The Secretary may award the grant in annual
installments.
[(d) Allocation of Unallocated Funds.--
[(1) Additional grants.--The Secretary shall make
additional grants under this section of any amounts
made available for grants under this section that, on
July 1, 2009, have not been allocated to States under
this section.
[(2) Allocation.--The additional grants made under
this subsection shall be allocated among all States
that, as of that date, have enacted, have in effect,
and are enforcing conforming primary safety belt laws
for all passenger motor vehicles.

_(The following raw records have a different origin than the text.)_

Computed values

Formula, Space group, System, Method, Remark, Result
triclinic AgHg₂I₅, "P1, triclinic", "neutral Iᵢ, 32-site supercell", DFT-r2SCAN, -, total spin magnetic moment of the cell 1 μB; maximum local spin moment 0.186 μB
tetragonal GaAl₂N₃ (100), "I4̄m2, tetragonal", 9.4 Å thick, DFT-HSE06, -, average nearest-neighbor distance 1.855 Å; geometric slab thickness excluding atomic radii 7.841 Å; shortest interatomic distance 1.777 Å
orthorhombic Zr₂TiO₄, "Fmmm, orthorhombic", -, r²SCAN+rVV10, doubtful: it includes the strain energy of another functional's geometry, mixing enthalpy with respect to I4/mmm Ti₃O₄ and I4/mmm Zr₃O₄ 21.86 meV/atom
Mg4Hg6Te3S5Se2, C2, -, DFT-HSE06, -, ΔEf -0.7 eV per atom
α′-Ag₃In (111), -, 9.6 Å thick, DFT-r2SCAN, -, γ_surf 0.7 J m-2
orthorhombic Sc₆IrAg₅, "Immm, orthorhombic", "neutral V_Ag (site 2 of 3), 24-atom supercell, elemental reference states", DFT-PBEsol, -, formation energy E_f 1.2 eV
tetragonal Pd₂AuIn₂ (100), "P4/mbm, tetragonal", 3.7 Å thick, DFT-r2SCAN, -, density of electronic states g(E) within roughly 0.2 eV on either side of the Fermi level 0.656 states/eV per atom
tetragonal Co₈In (001), "I4/mmm, tetragonal", 5.3 Å thick, DFT-r2SCAN, -, vacuum work function 4.3 eV
orthorhombic Sr₃InAlSi₂ (010), "Imm2, orthorhombic", 7.2 Å thick, PET-OMAD-S (machine-learned potential), -, γ_surf 0.7 J m-2
tetragonal TaAu₅ (110), "P4/mmm, tetragonal", 6.2 Å thick, DFT (LDA), -, vacuum work function 4.8 eV
monoclinic Sc₄GeCBi, "P2₁/m, monoclinic", "Au_Bi, substitution level 1/4", r²SCAN+SOC, -, density of electronic states g(E) within roughly 0.4 eV on either side of the Fermi level 0.381 states/eV per atom
monoclinic Pd₇Cu₅, "C2/m, monoclinic", -, DFT-PBEsol, -, density of electronic states g(E) within roughly 0.4 eV on either side of the Fermi level 1.068 states/eV per atom
YNb2Pd9, P4/mmm, "neutral Nb-on-Pd antisite (site 3 of 4), 24-atom cell", AM05, -, density of electronic states g(E) within roughly 0.4 eV on either side of the Fermi level 0.533 states/eV per atom
rhombohedral NiAgAl₃, "R3m, rhombohedral", -, DFT-r2SCAN, -, cell parameter a 2.830 Å; unit-cell edge length c 32.22 Å
monoclinic La₂RhGa (010), "P2₁/m, monoclinic", 5.9 Å thick, DFT-r2SCAN, -, vacuum work function 2.7 eV
monoclinic CaLaIrZn, "C2, monoclinic", -, r²SCAN+SOC, -, density of electronic states g(E) within roughly 0.4 eV on either side of the Fermi level 0.625 states/eV per atom
Sr2HFCl2, P-4m2, "S substituting for Cl, 1 in 16", DFT-HSE06, -, "cell parameter a 4.130 Å; unit-cell edge length c 7.008 Å; ⟨dNN⟩ (dopant site, 9-fold coordination) 3.098 Å; volumetric strain based on volume per atom 0.374 %"
tetragonal K₂SBr₅Cl, "I4mm, tetragonal", -, PBEsol+D3(BJ), -, average volume per atom 27 Å3/atom
orthorhombic Nb₅Ge, "Cmmm, orthorhombic", -, vdW-DF, doubtful: it includes the strain energy of another functional's geometry, ΔEf -0.1 eV per atom
MoPd3, I4/mmm, -, MEAM (force field), without LO-TO splitting, highest optical phonon frequency at Γ 252 1/cm
TiTa3Mo4, P4/mmm, -, r²SCAN+SOC, -, density of electronic states g(E) within roughly 0.4 eV on either side of the Fermi level 0.989 states/eV per atom
SrMg2InSn, I4mm, "(100) surface, 11.7 Å film", BEEF-vdW, "doubtful: the k-mesh, or the interpolation on it, may be too coarse", vacuum work function 3.7 eV
hexagonal PdSn (101̄0), "P6₃/mmc, hexagonal", 14.1 Å thick, DFT-r2SCAN, -, average nearest-neighbor distance 2.700 Å; geometric slab thickness excluding atomic radii 12.49 Å; shortest interatomic distance 2.675 Å
Ti3InN, Cmmm, "B substituting for N, 1 in 6", DFT-PBEsol, -, substitution energy 3.2 eV
orthorhombic Ca₂ZnGa₄Al₃, "C222, orthorhombic", "Sn_Ga (site 2 of 3), substitution level 1/12", BLYP, -, density of electronic states g(E) within roughly 0.4 eV on either side of the Fermi level 0.230 states/eV per atom
cubic Pt₃Bi₂Se₂, "I2₁3, cubic", "Te_Se, substitution level 1/8", DFT-PBEsol, -, density of electronic states g(E) within roughly 0.4 eV on either side of the Fermi level 0.275 states/eV per atom
NiSnBi, -, "film, in (112̄0) orientation,, about 8 Å thick, orientation given in the ordered crystal's axes, with lead in place of the outermost tin", DFT-PBEsol, -, average nearest-neighbor distance 2.572 Å; vertical distance between the top and bottom atoms 6.931 Å; minimum distance d_min from a substitution site to any atom in the rest of the slab 2.692 Å
monoclinic Pd₂NiTe₄, "C2/m, monoclinic", -, DFT-PBEsol, -, density of electronic states g(E) within roughly 0.4 eV on either side of the Fermi level 0.552 states/eV per atom
cubic Rb₂LiAlH₆, "Fm3̄m, cubic", "Ba_Rb, substitution level 1/8", B1WC, -, computed HOMO-LUMO gap 0.000 eV
rhombohedral PtNi₃ (101̄0), "R3̄m, rhombohedral", 4.5 Å thick, DFT (LDA), -, vacuum work function 5.2 eV
tetragonal TiIrCoGe, "I4̄m2, tetragonal", "neutral Ti_Ge, 32-site supercell", PBEsol+SOC, "doubtful: the moment doesn't fit the electron count, so bands are partly filled on this k-mesh", total spin magnetic moment of the cell 0.862 μB; maximum local spin moment 0.221 μB; largest single-atom μ_orb (magnitude) 0.009 μB
rhombohedral FeCo₃Ni₃ (112̄0), "R3m, rhombohedral", 6.1 Å thick, MEAM (force field), -, γ_surf 2.1 J m-2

The allocations shall
be made in accordance with the formula for apportioning
funds among the States under section 402(c).]
(e) Use of Grant Funds.--
(1) In general.--Subject to paragraph (2), a State
may use a grant under this section for any safety
purpose under this title or for any project that
corrects or improves a hazardous roadway location or
feature or proactively addresses highway safety
problems, including--
(A) intersection improvements;
(B) pavement and shoulder widening;
(C) installation of rumble strips and other
warning devices;
(D) improving skid resistance;
(E) improvements for pedestrian or bicyclist
safety;
(F) railway-highway crossing safety;
(G) traffic calming;
(H) the elimination of roadside obstacles;
(I) improving highway signage and pavement
marking;
(J) installing priority control systems for
emergency vehicles at signalized intersections;
(K) installing traffic control or warning
devices at locations with high accident
potential;
(L) safety-conscious planning; and
(M) improving crash data collection and
analysis.
(2) Safety activity requirement.--Notwithstanding
paragraph (1), the Secretary shall ensure that at least
$1,000,000 of amounts received by States under this
section are obligated for safety activities under this
chapter.
(3) Support activity.--The Secretary or his designee
may engage in activities with States and State
legislators to consider proposals related to safety
belt use laws.
(f) Carry-forward of Excess Funds.--If the amount available
for grants under this section for any fiscal year exceeds the
sum of the grants made under this section for that fiscal year,
the excess amount and obligational authority shall be carried
forward and made available for grants under this section in the
succeeding fiscal year.
(g) Federal Share.--The Federal share payable for grants
under this section shall be 100 percent.
(h) Passenger Motor Vehicle Defined.--In this section, the
term ``passenger motor vehicle'' means--
(1) a passenger car;
(2) a pickup truck; and
(3) a van, minivan, or sport utility vehicle with a
gross vehicle weight rating of less than 10,000 pounds.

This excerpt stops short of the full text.